Emancipation from what? To listen to some atheists, they want to free themselves from the shackles of religion in order to practice virtue. “In a world where God is no longer present,” Santiago Zabala writes in The Future of Religion, man is now free “to actively practice solidarity, charity, and irony.” What admirable motives! The only problem is that you don’t have to get rid of religion to be charitable in the name of human brotherhood. As Francis of Assisi or Mother Teresa could have told Zabala, charity and human kinship are two of Christianity’s central themes.

It is time to look more honestly and critically at the real motives behind modern atheism. These are often different and more interesting than the surface motives usually given by or ascribed to atheist figures. It is widely believed, for example, that Darwin lost his faith when he discovered that natural selection, not God, was responsible for the evolution of life forms. But Darwin himself says he lost his faith because he could not endure the Christian notion of eternal damnation. We also learn from his writings that Darwin suffered terribly from the loss of his ten-year-old daughter, Annie. One gets the powerful sense that he could not forgive God. Atheism, in some cases, is a form of revenge.

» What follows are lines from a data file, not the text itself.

Simulation summary

| Compound | Space group | Case | Method | Remark | Result | experimental value |
|---|---|---|---|---|---|---|
| tetragonal Ag2CdGeSe4 | I-4, tetragonal | - | DFT-r2SCAN | - | magnetic moment 0.00 μB per atom | - |
| cubic N4NbTi3 | Pm-3m, cubic | - | DFT-r2SCAN | - | bulk modulus 304 GPa | - |
| monoclinic CuFeNa2O4 | P2/m, monoclinic | - | DFT-HSE06 | - | volume 10.3 Å³ per atom | - |
| orthorhombic Al6Fe5 | Immm, orthorhombic | NM calculation | DFT-r2SCAN | - | formation energy -0.02 eV per atom | - |
| hexagonal Cl3Mo | P6_3/mcm, hexagonal | - | r2SCAN+U+rVV10 | - | formation energy -1.26 eV per atom | Cl3Mo (phase not stated): formation enthalpy -92.5 kcal/mol (298 K) |
| NaGdTi2O6 | Pmn21 | - | DFT-r2SCAN | - | volume 11.1 Å³ per atom | - |
| monoclinic Bi2O9Se3 | P2_1/c, monoclinic | - | r2SCAN+rVV10 | - | volume 15.0 Å³ per atom | volume 15.25 Å³/atom (293 K, diffraction) |
| hexagonal SbSc2Te | P6_3/mmc, hexagonal | - | r2SCAN+rVV10 | - | density 5.54 g/cm³; cohesive energy 4.68 eV/atom; states at Fermi level 0.574 per eV per atom | - |
| Ba3Mo2O7 | I4/mmm | - | HSEsol | - | magnetic moment 0.00 μB per atom | - |
| Mn5Al | C2/m | - | DFT-r2SCAN | - | shear modulus 65 GPa; Young's modulus 151 GPa | - |
| rhombohedral MnO3Zr | R3c, rhombohedral | - | r2SCAN+U | without scattering by spins | lattice thermal conductivity along a at 300 K by the Boltzmann equation in r2SCAN+U 6.93 W/(m K); lattice thermal conductivity along b at 300 K by the Boltzmann equation in r2SCAN+U 6.93 W/(m K); lattice thermal conductivity along c at 300 K by the Boltzmann equation in r2SCAN+U 7.65 W/(m K); lattice thermal conductivity in its best direction at 300 K by the Boltzmann equation in r2SCAN+U 7.65 W/(m K); mean lattice thermal conductivity with one isotope of each element at 300 K by the Boltzmann equation in r2SCAN+U 7.19 W/(m K) | - |
| hexagonal Al3Ge2IrY3 | P-62m, hexagonal | - | Eliashberg theory (on r2SCAN's linear response, with PBEsol's spin-orbit correction) | - | Sommerfeld coefficient γ in r2SCAN, with any correction for spin-orbit coupling 6.72 mJ/(mol K²); superconducting temperature by anisotropic Eliashberg theory in r2SCAN, with any correction for spin-orbit coupling 0.0 K; electron-phonon coupling λ 0.29; superconducting temperature by isotropic Eliashberg theory 0.0 K; product of λ and the phonons' mean square energy in r2SCAN, with any correction for spin-orbit coupling 145 meV²; logarithmic mean energy of the phonons that couple in r2SCAN, with any correction for spin-orbit coupling 18.9 meV | - |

These are powerful motives for unbelief, but they are not the main motive. We have to probe deeper, and one way to do it is to go back in history, all the way back to the ancient philosophers Epicurus, Democritus, and Lucretius. My account of this is indebted to Ben Wiker’s marvelous book Moral Darwinism.” Epicurus is mainly known today as a hedonist, and he was. But like Lucretius and Democritus, he was also a materialist. All three of these pre-Socratic thinkers believed that material reality is all there is. Lucretius and Democritus even suggested that man is made up wholly-of atoms, an uncanny foreshadowing of modern physics. At the time that the pre-Socratics wrote, however, there was no scientific evidence to back up any of their mechanistic claims about the natural world. Why then were they so attracted to teachings that were completely without empirical basis?